-2x=7y-13 ; x=3

Answer to this problem above is y=-2/7x+13/7 : y=1

1 answer

To solve the equations you provided, we start with the first equation:

\[ -2x = 7y - 13 \]

Given that \( x = 3 \), we can substitute \( x \) into the equation:

\[ -2(3) = 7y - 13 \]

This simplifies to:

\[ -6 = 7y - 13 \]

Now, add 13 to both sides to isolate the term with \( y \):

\[ -6 + 13 = 7y \]

\[ 7 = 7y \]

Now, divide both sides by 7 to solve for \( y \):

\[ y = 1 \]

Now, regarding the second part of your statement, it appears you were trying to express the equation in slope-intercept form \( y = mx + b \).
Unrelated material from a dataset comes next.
{"compound": "SnCdRb2Te4", "space_group": "I-42m", "method": "PET-OMAD-S (machine-learned potential)", "formation energy [eV/atom]": -0.62}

Let's derive that from the original equation:

Starting from:

\[ -2x = 7y - 13 \]

We arrange it to solve for \( y \):

\[ 7y = -2x + 13 \]

Now, divide every term by 7:

\[ y = -\frac{2}{7}x + \frac{13}{7} \]

So you are correct; the equation can indeed be expressed as:

\[ y = -\frac{2}{7}x + \frac{13}{7} \]

And we also found \( y = 1 \) when \( x = 3 \).